With over a billion people in the country, the highest levels of leadership can't easily stop the kind of corruption that most businesses are victimized by: Extortion by local officials. It's like, they walk in to your factory, claim your fire extinguishers are not regulation, and demand that you buy a dozen of them from their friend and no one else, and it's going to cost you 50,000 RMB ($7k USD). And if you don't go and get them, right now, then they're taking the keys to your factory, kicking out all the employees (who you will still have to pay) and not letting anyone back in until you do. And it has to be cash. And no, you're not getting a receipt.

Or it will be things like, you order something, it's not delivered even close to spec, and the corrupt police make you pay for it anyway or else. Contracts are utterly meaningless. And of course this only starts happening when you start making money. And they'll know you're making money because the locals around you are definitely ratting you out and quite possibly in on it.

You need to have the right friends to avoid this, and those kind of friends cost money.

Our systems aren't perfect, but it's rare we have to put up with shit like that.

Still, I like it here. The cost of living is reasonable, the weather is good, it's a big city with lots of entertainment, and a lot of people are here doing stuff. Being right next to Hong Kong is also a big plus. Biggest downside is how bad the internet sucks.

> Our systems aren't perfect, but it's rare we have to put up with shit like that.

I'd love to see a breakdown of the US economy, sketching which rules apply where. Including gray and black markets.

When a couple of Boston-NYC gray bus operators went legit, incumbent Greyhound fought them in various ways, including leveraging corruption in federal law enforcement. The sole battered survivor had to hire a DC lobbyist.

SpaceX is massively disrupting a large mature industry, while doing no defensive patenting at all. Apparently relying entirely on something like "you don't piss off US Senators and DoD".

There's a lot of fascinating texture to how the US economy is structured, but I've never seen a broadly scoped and roughly quantitative sketch.

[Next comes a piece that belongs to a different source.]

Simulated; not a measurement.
{"formula": "Li2RhH4", "space_group": "I4/mmm", "property": "electric field gradients and quadrupole couplings", "method": {"name": "r²SCAN", "program": "dft", "known_error": "In our tests on 74 crystals, 83 quadrupole couplings of various elements lay typically 10% from the measured ones, and within 25% four times in five, though small ones can be far off."}, "notes": ["The gradients are for atoms at rest. Vzz is the tensor's principal value of largest size. A coupling is the size of eQVzz/h, for the isotope's tabulated quadrupole moment Q (Stone, IAEA, INDC(NDS)-0833, 2021). A site's number counts its element's sites in the structure's order.", "Our tests had no ²H."], "caution": "Some of these results are doubtful; see the notes after them.", "structure": {"cell": {"a": 3.437, "c": 9.903}, "sites": [["Li", "4e", 0, 0, 0.3606], ["Rh", "2a", 0, 0, 0], ["H", "4c", 0, 0.5, 0], ["H", "4e", 0, 0, 0.1681]], "relaxed_in": "r²SCAN", "starting_structure": "a calculated one from the Alexandria database"}, "values": {"sites": {"Li": {"Vzz_1e21_V_per_m2": 0.03}, "Rh": {"Vzz_1e21_V_per_m2": -5.47, "asymmetry": 0.0}, "H1": {"Vzz_1e21_V_per_m2": 1.32, "asymmetry": 0.11, "isotope": "2H", "quadrupole_coupling_size_MHz": 0.091, "highest_NQR_line_MHz": 0.071}, "H2": {"Vzz_1e21_V_per_m2": 1.25, "asymmetry": 0.0, "isotope": "2H", "quadrupole_coupling_size_MHz": 0.087, "highest_NQR_line_MHz": 0.065}}}, "ground_state": {"method": "r²SCAN", "program": "dft", "energy_above_hull_meV_per_atom": 0, "magnetic_order": "none"}, "notes_on_the_results": {"notes": ["At Rh, H1 and H2, a coarser mesh of k-points may change the gradient by up to a quarter, or by 0.04 × 10²¹ V/m² where it is small.", "At Li the asymmetry comes out as 0.00, with Vzz along c (towards a neighbouring H), and 7Li's coupling and highest NQR line as 0.034 and 0.017 MHz. Only Vzz is given as a value, and it shows only that the gradient is near zero, since in a metal so small a one may be mostly the k-mesh's noise."]}, "run_times": {"this_property": ["r²SCAN single point with electric field gradients (7 atoms, 6,912 k-points): 20 s on 16 vCPUs (Intel Xeon).", "r²SCAN single point with electric field gradients (7 atoms, 3,200 k-points): 4 s on 4 vCPUs (AMD EPYC).", "Together these used 5.6 vCPU-minutes."]}}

SpaceX patenting ITAR-covered technology is a landmine of problems.
Can I ask what you mean about the internet sucking? Is it censorship, quality of sites, or speed and reliability of service?
Everything is censored. You have to tunnel pretty much everything. Massive packet loss is par for the course. You can't have a routable address. You can't just fire up a VM in minutes, you can't even have a VM without a registered company with a license to run a web server.

Things we take for granted like attaching a 2mb file to an email or a simple Google search can take several minutes to accomplish.

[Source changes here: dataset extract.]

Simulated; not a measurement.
{"formula": "La2Ag3ZnSn4", "space_group": "P-4m2", "property": "plasma frequency and Fermi velocity", "method": {"name": "r²SCAN", "program": "The DFT code and BoltzTraP2 26.3.1", "known_error": "In our tests on 28 metals, its plasma frequencies missed the measured ones by 13% in the median and were mostly too high, most of all in the magnets Fe and FeSn, at 1.7 and 2.6 times the measured."}, "notes": ["BoltzTraP2 interpolated the bands from 550 irreducible k-points. The sums over the Fermi surface are at 300 K, without spin–orbit coupling. The plasma frequency is Drude's, unscreened. All electrons are taken to have one mean free path λ, which isn't calculated. Correlations that make electrons heavier are left out."], "structure": {"cell": {"a": 4.556, "c": 11.731}, "sites": [["La", "2g", 0, 0.5, 0.2405], ["Ag", "1a", 0, 0, 0], ["Ag", "2g", 0, 0.5, 0.6414], ["Zn", "1b", 0.5, 0.5, 0], ["Sn", "1c", 0.5, 0.5, 0.5], ["Sn", "1d", 0, 0, 0.5], ["Sn", "2g", 0, 0.5, 0.8674]], "relaxed_in": "r²SCAN", "starting_structure": "a calculated one from the Alexandria database"}, "values": {"plasma_frequency_eV": 3.79, "rms_fermi_velocity_1e5_m_per_s": 7.02, "resistivity_times_mean_free_path_1e-16_ohm_m2": 27.8, "lowest_plasma_frequency_eV": 1.63, "highest_plasma_frequency_eV": 4.49, "resistivity_times_mean_free_path_along_best_axis_1e-16_ohm_m2": 20.8, "resistivity_times_mean_free_path_along_worst_axis_1e-16_ohm_m2": 84.7}, "ground_state": {"method": "r²SCAN", "program": "dft", "energy_above_hull_meV_per_atom": 25, "magnetic_order": "none"}, "notes_on_the_results": {"notes": ["The plasma frequency is 4.49 eV in the ab plane and 1.63 along c, with a root mean square of 3.79. On their own k-mesh, these sums have 0.27 states per eV and atom at the Fermi level.", "The resistivity times λ is 20.8 × 10⁻¹⁶ Ω m² in the ab plane and 84.7 along c, with a harmonic mean of 27.8."]}, "run_times": {"this_property": ["r²SCAN single point with band energies (10 atoms, 196 k-points, bands at 40 k-points): 32 s on 4 vCPUs (AMD EPYC).", "r²SCAN single point with band energies, 6 runs (10 atoms, 196 k-points): from 12 s (bands at 93 k-points) to 43 s (bands at 320 k-points) on 16 vCPUs (AMD EPYC), summing to 3.1 min.", "BoltzTraP2, band interpolation and Boltzmann transport, 4 runs (10 atoms, 5 bands): from 4 s (40 irreducible k-points) to 6 s (550 irreducible k-points) on 4 vCPUs (AMD EPYC), summing to 19 s.", "Together these used 54 vCPU-minutes."]}}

Reddit, hackernews, quora aren't censored.
This may or may not be true in some places in China at the moment you posted, who knows. But the internet in China is comprehensively sabotaged.
Oh, after living in china I know. Weird thing is, when I arrived in 2007 almost nothing was blocked. But after the 2008 olympics, they decided they didn't need to pretend to be open anymore. What's even weirder is that when I lived in china previously in 2002, CNN was blocked and nytimes wasn't. Now it's the other way around.
Correct. It's not everything, but it's a lot, and a lot of things that aren't censored load subresoures from things that are, so they're half broken without a VPN anyway.

And really.. having to wait 6 minutes just to attach an invoice to an email is infuriating, more so when it fails and you have to try again.

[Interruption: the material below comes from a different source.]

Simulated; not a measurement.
{"formula": "CdC2O4·3H2O", "space_group": "P-1", "property": "spin–orbit splittings at the band edges", "method": {"name": "r²SCAN with spin–orbit coupling", "program": "dft", "known_error": "In our tests on 11 semiconductors with no atom heavier than tellurium, r²SCAN's split-off energies were typically 5% under the measured ones (in Carrier and Wei, arXiv:cond-mat/0403409), while its gaps are usually too narrow, and its spin splittings have had only one test against measurement (Sakano et al., arXiv:1205.3005)."}, "notes": ["The bands, and so the gap, were made self-consistent with spin–orbit coupling, with no atom moved.", "The crystal has an inversion, which with time reversal keeps every level twofold, so no band's spins are split.", "Coordinates of k are in the reciprocal axes of the conventional cell.", "The remaining notes are on the crystal's structure and ground state.", "The gap in r²SCAN+rVV10 is typically 20 to 30% too narrow, by our tests."], "values": {"r²SCAN_gap_without_the_coupling_eV": 4.06, "r²SCAN_gap_with_the_coupling_eV": 4.06, "valence_top_at": "near k = (−0.16, 0.2, 0.4)", "conduction_bottom_at": "near k = (0.12, 0.42, 0.25)", "valence_spin_splitting_meV": 0, "valence_spin_splitting_coefficient_α_eV_Å": 0, "conduction_spin_splitting_meV": 0, "conduction_spin_splitting_coefficient_α_eV_Å": 0}, "structure": {"cell": {"a": 5.98, "b": 6.501, "c": 8.352, "alpha": 74.54, "beta": 73.57, "gamma": 80.73}, "sites": [["Cd", "2i", 0.0497, 0.2978, 0.2049], ["H", "2i", 0.0379, 0.8887, 0.1444], ["H", "2i", 0.2405, 0.0094, 0.5678], ["H", "2i", 0.2815, 0.9023, 0.1683], ["H", "2i", 0.388, 0.7619, 0.4148], ["H", "2i", 0.3968, 0.8386, 0.6808], ["H", "2i", 0.3986, 0.304, 0.7219], ["C", "2i", 0.0593, 0.3961, 0.5486], ["C", "2i", 0.4325, 0.584, 0.9414], ["O", "2i", 0.0875, 0.3937, 0.6928], ["O", "2i", 0.1183, 0.2424, 0.4771], ["O", "2i", 0.1581, 0.9867, 0.1135], ["O", "2i", 0.2214, 0.5566, 0.9622], ["O", "2i", 0.2867, 0.8551, 0.6087], ["O", "2i", 0.4318, 0.7232, 0.3034], ["O", "2i", 0.459, 0.2673, 0.1641]], "relaxed_in": "r²SCAN+rVV10", "starting_structure": "a calculated one from the Materials Project"}, "ground_state": {"method": "r²SCAN+rVV10", "program": "dft", "energy_above_hull_meV_per_atom": 37, "magnetic_order": "none"}, "notes_on_the_results": {"notes": ["Without the coupling, neither edge is a threefold level that lies clear of the other bands, so no split-off energy is given.", "The remaining notes are on the crystal's structure and ground state.", "The crystal's relaxation began in space group P1 with 32 atoms in the primitive cell, and ended within 0.03 Å of the higher symmetry of space group P-1."]}, "run_times": {"this_property": ["r²SCAN single point, 2 runs (32 atoms): 7 s (40 k-points) and 16 s (140 k-points) on 16 vCPUs.", "r²SCAN single point with band energies, 3 runs (32 atoms, 40 k-points): from 9 s (bands at 15 k-points) to 18 s (bands at 145 k-points) on 16 vCPUs, summing to 44 s.", "r²SCAN+SOC single point with band energies (32 atoms, 40 k-points, with a search for the band edges over many further k-points): 22 s on 16 vCPUs (AMD EPYC).", "Together these used 24 vCPU-minutes."]}}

And don't even get me started on all the time wasted switching between various VPN endpoints and protocols to find the one that sucks the least in that moment.

I never bothered with vpns and just accepted that I could only use those sites at work on our corporate internet. Weird, I worked at MS and would use Bing at home, but I would use google at work because it was the only place I could use it (well, after it was blocked).

And actually, youku isn't that bad for video once figure out how to navigate it. Xiami for streaming music was also very effective. Still annoying, but I dealt.